YOUR OBJECTIVE:
Reproduce the records below exactly, but only between the lines holding "1.94, 2.71, 21.9" and "3.39, 7.00, 8.99", inclusive.

** RECORDS SHOWN follows **

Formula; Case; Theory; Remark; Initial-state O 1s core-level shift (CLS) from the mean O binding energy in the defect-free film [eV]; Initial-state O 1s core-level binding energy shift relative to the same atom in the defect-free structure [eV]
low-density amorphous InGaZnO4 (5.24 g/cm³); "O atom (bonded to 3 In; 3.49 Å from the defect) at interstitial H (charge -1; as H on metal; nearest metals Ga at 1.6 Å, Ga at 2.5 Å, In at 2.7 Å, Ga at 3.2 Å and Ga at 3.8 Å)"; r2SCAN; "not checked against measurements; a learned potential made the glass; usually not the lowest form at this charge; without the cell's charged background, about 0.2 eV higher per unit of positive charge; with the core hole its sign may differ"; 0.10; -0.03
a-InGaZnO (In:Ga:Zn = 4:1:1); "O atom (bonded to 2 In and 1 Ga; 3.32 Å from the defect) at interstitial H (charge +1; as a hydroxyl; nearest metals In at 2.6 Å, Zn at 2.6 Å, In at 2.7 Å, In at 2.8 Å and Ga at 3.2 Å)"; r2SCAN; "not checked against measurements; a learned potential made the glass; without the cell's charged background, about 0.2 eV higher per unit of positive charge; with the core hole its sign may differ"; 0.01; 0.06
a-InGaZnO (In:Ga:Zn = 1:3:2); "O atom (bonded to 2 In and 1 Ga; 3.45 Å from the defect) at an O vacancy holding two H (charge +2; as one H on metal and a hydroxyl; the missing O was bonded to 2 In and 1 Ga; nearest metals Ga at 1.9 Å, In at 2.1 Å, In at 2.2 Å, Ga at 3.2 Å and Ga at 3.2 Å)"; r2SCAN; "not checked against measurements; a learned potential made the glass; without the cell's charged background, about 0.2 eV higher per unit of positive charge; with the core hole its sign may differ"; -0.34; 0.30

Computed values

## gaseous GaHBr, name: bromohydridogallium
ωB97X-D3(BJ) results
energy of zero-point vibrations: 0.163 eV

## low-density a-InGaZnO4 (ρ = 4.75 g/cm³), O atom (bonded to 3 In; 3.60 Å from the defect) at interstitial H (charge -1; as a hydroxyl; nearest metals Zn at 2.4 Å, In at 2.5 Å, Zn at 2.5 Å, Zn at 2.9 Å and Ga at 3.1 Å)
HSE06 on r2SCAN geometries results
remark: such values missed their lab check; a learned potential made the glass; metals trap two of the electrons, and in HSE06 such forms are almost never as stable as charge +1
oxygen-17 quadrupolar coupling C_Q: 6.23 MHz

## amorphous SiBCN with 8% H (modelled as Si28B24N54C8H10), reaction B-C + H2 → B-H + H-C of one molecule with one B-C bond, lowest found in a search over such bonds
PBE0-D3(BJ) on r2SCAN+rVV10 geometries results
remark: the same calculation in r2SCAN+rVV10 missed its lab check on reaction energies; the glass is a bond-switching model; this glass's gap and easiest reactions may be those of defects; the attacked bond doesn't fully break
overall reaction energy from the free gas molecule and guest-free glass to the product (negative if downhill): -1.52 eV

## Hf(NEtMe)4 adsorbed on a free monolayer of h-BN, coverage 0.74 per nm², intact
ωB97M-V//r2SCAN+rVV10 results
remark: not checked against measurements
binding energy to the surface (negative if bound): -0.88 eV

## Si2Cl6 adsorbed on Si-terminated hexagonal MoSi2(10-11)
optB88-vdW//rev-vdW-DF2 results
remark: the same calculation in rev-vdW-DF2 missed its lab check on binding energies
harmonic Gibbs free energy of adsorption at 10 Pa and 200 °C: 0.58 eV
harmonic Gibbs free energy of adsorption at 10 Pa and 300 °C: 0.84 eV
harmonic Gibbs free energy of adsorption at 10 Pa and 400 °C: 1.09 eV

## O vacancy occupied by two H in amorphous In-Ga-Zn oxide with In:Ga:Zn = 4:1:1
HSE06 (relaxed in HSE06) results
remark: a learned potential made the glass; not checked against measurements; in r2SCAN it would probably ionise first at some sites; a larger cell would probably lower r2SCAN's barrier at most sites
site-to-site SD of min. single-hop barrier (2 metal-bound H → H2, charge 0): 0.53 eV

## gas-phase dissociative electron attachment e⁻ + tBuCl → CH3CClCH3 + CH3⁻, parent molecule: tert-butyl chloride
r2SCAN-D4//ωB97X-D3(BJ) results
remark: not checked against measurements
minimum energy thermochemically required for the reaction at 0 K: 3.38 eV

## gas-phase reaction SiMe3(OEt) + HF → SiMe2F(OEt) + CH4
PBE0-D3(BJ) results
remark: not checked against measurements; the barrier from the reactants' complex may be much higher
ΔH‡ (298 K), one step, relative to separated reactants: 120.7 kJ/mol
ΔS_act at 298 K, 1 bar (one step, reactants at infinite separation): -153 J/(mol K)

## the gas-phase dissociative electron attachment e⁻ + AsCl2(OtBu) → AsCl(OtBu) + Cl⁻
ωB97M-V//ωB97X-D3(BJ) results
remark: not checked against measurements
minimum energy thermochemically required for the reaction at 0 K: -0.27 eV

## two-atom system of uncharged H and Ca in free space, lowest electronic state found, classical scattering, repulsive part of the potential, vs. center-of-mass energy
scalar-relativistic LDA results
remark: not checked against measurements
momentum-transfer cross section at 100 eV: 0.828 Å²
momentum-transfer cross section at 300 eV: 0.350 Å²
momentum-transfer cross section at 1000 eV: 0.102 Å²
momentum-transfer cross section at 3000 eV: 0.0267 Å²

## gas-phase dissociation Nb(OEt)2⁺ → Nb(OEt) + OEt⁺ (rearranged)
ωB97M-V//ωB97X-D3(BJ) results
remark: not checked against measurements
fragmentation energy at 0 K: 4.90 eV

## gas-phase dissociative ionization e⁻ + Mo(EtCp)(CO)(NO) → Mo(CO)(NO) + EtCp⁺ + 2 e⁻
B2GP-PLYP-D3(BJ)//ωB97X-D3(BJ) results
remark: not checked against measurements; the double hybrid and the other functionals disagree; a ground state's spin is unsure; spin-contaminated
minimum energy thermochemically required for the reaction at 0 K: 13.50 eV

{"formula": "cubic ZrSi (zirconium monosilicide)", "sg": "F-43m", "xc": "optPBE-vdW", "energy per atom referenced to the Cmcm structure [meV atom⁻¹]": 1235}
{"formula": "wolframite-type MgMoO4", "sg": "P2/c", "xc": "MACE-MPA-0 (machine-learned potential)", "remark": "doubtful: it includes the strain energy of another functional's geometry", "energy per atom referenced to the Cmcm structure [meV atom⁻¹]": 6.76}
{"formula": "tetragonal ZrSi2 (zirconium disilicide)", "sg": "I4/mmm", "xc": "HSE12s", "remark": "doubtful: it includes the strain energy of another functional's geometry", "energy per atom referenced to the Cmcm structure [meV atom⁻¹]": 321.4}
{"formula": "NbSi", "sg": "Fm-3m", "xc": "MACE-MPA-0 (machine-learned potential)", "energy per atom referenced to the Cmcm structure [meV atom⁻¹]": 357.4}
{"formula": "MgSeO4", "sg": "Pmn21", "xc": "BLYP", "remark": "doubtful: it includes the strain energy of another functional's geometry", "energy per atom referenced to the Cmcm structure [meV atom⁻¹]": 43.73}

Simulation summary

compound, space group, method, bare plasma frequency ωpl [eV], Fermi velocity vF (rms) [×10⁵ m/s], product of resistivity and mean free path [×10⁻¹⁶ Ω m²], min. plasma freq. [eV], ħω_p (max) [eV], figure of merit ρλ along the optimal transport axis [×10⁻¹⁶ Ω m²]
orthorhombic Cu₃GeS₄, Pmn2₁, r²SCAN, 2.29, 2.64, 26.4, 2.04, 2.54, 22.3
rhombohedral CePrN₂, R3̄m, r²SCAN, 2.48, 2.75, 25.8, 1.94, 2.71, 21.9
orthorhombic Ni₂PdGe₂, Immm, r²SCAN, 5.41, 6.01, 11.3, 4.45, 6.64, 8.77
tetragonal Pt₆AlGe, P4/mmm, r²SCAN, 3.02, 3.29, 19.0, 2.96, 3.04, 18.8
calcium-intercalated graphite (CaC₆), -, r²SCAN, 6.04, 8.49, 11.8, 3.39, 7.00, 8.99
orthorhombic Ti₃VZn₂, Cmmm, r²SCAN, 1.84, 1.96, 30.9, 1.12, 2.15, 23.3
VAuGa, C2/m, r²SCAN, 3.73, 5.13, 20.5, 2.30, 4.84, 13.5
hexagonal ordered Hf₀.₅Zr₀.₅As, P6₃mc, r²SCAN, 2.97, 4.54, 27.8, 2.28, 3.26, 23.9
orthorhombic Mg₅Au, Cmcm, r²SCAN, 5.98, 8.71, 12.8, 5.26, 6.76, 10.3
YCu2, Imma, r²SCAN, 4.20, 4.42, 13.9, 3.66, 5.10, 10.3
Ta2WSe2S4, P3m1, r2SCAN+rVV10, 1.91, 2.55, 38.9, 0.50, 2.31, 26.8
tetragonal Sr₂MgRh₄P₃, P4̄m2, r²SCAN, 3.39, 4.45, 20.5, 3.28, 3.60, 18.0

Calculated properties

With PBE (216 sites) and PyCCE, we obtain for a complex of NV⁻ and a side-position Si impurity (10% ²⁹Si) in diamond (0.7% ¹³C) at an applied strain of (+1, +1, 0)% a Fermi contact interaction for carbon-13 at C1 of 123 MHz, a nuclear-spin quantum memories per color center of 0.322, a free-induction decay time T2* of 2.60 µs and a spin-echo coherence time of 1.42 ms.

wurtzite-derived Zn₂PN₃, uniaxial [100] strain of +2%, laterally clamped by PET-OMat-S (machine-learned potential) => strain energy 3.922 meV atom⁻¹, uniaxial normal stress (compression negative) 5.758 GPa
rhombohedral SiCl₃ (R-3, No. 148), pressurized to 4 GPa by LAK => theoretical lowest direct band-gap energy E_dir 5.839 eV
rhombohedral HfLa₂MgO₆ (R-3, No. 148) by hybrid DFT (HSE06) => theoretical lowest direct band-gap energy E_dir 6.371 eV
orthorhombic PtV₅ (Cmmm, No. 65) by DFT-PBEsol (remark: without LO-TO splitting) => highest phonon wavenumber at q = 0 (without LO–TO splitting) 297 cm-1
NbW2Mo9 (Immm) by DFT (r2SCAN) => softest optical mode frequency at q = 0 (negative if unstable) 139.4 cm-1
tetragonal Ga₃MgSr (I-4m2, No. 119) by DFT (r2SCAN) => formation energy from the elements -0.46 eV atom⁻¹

** End of RECORDS SHOWN **

RESPONSE TO THIS EXERCISE:
rhombohedral CePrN₂, R3̄m, r²SCAN, 2.48, 2.75, 25.8, 1.94, 2.71, 21.9
orthorhombic Ni₂PdGe₂, Immm, r²SCAN, 5.41, 6.01, 11.3, 4.45, 6.64, 8.77
tetragonal Pt₆AlGe, P4/mmm, r²SCAN, 3.02, 3.29, 19.0, 2.96, 3.04, 18.8
calcium-intercalated graphite (CaC₆), -, r²SCAN, 6.04, 8.49, 11.8, 3.39, 7.00, 8.99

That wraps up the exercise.